**WHAT TO WORK ON**.
Which lines have the string "method"? Copy all of them from the entries below.

**SUPPLIED RECORDS**.
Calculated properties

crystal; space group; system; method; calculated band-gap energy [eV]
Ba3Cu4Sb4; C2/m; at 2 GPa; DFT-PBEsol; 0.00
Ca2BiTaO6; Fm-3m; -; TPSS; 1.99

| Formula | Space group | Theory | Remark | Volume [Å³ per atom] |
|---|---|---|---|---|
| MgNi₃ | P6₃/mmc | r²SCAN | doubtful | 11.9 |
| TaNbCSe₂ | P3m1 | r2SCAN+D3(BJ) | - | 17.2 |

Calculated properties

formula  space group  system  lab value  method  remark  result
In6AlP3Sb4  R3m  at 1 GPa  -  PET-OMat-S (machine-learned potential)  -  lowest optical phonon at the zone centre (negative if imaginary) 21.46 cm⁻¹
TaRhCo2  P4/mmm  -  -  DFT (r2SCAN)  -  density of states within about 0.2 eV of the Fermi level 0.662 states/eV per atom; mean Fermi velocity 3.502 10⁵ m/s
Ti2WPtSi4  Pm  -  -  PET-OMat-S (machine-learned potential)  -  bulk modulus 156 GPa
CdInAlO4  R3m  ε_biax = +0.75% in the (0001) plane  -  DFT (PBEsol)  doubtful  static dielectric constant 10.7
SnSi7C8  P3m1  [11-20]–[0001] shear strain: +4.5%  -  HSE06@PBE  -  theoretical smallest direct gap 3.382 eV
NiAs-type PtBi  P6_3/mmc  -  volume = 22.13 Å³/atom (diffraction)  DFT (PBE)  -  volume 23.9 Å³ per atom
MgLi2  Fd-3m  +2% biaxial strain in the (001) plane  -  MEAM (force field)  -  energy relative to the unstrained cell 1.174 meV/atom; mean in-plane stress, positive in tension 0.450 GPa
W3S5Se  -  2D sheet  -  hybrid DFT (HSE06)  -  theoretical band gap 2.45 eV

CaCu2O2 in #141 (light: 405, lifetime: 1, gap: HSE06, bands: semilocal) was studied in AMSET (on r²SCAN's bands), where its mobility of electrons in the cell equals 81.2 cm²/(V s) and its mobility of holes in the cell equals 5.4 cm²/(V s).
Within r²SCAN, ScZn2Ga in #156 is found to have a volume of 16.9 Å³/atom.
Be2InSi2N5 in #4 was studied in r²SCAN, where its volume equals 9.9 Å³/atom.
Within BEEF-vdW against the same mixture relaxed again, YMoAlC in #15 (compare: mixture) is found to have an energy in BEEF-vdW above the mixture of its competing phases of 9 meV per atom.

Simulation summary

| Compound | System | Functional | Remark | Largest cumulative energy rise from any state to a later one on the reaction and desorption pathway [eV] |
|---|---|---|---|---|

--

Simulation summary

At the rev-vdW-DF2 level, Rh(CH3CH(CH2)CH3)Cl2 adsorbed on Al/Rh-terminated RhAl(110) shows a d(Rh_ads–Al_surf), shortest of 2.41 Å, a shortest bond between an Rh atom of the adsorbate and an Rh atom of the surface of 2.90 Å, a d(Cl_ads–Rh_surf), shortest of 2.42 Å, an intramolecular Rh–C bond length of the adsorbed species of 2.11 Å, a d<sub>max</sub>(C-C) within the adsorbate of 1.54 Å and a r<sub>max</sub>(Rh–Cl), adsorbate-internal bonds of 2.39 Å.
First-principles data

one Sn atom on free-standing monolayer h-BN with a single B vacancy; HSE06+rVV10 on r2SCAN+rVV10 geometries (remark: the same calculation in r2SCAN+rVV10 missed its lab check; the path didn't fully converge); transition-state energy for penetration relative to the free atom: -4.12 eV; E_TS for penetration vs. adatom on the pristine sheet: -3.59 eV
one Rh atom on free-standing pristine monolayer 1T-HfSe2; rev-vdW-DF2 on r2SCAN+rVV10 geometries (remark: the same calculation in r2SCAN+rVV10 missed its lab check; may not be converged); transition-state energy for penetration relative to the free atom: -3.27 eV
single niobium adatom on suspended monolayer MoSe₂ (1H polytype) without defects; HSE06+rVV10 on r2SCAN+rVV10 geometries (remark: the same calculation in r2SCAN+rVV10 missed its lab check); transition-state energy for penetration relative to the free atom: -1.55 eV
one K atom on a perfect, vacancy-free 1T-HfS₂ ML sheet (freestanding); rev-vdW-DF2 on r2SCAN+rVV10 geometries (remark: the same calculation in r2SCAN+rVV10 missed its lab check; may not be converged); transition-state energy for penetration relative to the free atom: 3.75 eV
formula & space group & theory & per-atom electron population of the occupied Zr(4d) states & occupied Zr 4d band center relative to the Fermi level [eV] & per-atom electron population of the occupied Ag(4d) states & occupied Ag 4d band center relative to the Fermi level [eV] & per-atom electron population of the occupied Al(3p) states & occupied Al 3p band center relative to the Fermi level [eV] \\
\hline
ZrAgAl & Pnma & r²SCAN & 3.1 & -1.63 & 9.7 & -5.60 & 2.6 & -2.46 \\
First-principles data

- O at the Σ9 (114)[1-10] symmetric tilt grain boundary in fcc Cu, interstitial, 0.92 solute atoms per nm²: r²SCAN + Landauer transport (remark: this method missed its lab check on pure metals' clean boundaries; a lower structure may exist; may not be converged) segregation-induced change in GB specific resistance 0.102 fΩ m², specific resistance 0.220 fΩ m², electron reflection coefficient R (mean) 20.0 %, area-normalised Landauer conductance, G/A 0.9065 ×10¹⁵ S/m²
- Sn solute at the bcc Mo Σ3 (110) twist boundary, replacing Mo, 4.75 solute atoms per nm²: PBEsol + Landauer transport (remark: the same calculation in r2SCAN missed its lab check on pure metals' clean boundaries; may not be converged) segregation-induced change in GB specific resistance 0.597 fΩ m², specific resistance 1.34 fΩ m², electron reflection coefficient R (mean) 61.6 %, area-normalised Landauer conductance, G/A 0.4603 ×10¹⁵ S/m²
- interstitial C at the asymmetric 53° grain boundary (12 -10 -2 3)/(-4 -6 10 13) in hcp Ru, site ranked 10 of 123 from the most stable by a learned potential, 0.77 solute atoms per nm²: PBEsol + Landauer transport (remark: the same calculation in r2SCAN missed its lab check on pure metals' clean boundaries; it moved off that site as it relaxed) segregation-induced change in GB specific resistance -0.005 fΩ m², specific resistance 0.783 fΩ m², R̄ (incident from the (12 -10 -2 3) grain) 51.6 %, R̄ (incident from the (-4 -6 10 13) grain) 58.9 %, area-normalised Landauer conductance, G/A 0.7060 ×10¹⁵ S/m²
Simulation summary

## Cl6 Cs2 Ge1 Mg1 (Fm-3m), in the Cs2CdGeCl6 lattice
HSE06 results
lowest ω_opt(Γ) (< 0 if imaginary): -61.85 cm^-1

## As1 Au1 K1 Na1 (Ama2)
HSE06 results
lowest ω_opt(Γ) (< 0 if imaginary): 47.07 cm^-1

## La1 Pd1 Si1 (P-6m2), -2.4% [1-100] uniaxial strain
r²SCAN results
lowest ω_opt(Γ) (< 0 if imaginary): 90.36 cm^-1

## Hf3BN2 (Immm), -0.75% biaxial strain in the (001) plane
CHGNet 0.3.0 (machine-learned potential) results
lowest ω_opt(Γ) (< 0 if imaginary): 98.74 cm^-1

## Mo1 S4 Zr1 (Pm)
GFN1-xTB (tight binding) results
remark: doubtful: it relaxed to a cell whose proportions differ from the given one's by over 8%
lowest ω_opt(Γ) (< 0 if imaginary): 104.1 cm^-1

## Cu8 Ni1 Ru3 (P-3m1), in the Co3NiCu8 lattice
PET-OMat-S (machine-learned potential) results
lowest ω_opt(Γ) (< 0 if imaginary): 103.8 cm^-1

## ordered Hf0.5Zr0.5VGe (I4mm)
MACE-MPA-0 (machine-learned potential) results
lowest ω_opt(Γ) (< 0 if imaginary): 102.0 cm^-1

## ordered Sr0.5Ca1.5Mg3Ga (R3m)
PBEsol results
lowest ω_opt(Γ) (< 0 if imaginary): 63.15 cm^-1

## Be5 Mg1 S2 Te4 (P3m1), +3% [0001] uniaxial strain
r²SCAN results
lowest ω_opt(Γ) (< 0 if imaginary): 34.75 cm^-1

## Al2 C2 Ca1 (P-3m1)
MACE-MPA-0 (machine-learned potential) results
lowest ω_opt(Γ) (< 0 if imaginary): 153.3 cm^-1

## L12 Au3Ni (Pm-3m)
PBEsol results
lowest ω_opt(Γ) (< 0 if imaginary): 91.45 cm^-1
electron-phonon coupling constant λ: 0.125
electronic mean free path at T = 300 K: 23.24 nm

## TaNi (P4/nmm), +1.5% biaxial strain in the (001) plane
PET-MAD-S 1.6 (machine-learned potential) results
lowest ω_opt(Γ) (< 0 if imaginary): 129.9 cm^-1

**RESPONSE TO THIS EXERCISE**.
crystal; space group; system; method; calculated band-gap energy [eV]
formula  space group  system  lab value  method  remark  result
- O at the Σ9 (114)[1-10] symmetric tilt grain boundary in fcc Cu, interstitial, 0.92 solute atoms per nm²: r²SCAN + Landauer transport (remark: this method missed its lab check on pure metals' clean boundaries; a lower structure may exist; may not be converged) segregation-induced change in GB specific resistance 0.102 fΩ m², specific resistance 0.220 fΩ m², electron reflection coefficient R (mean) 20.0 %, area-normalised Landauer conductance, G/A 0.9065 ×10¹⁵ S/m²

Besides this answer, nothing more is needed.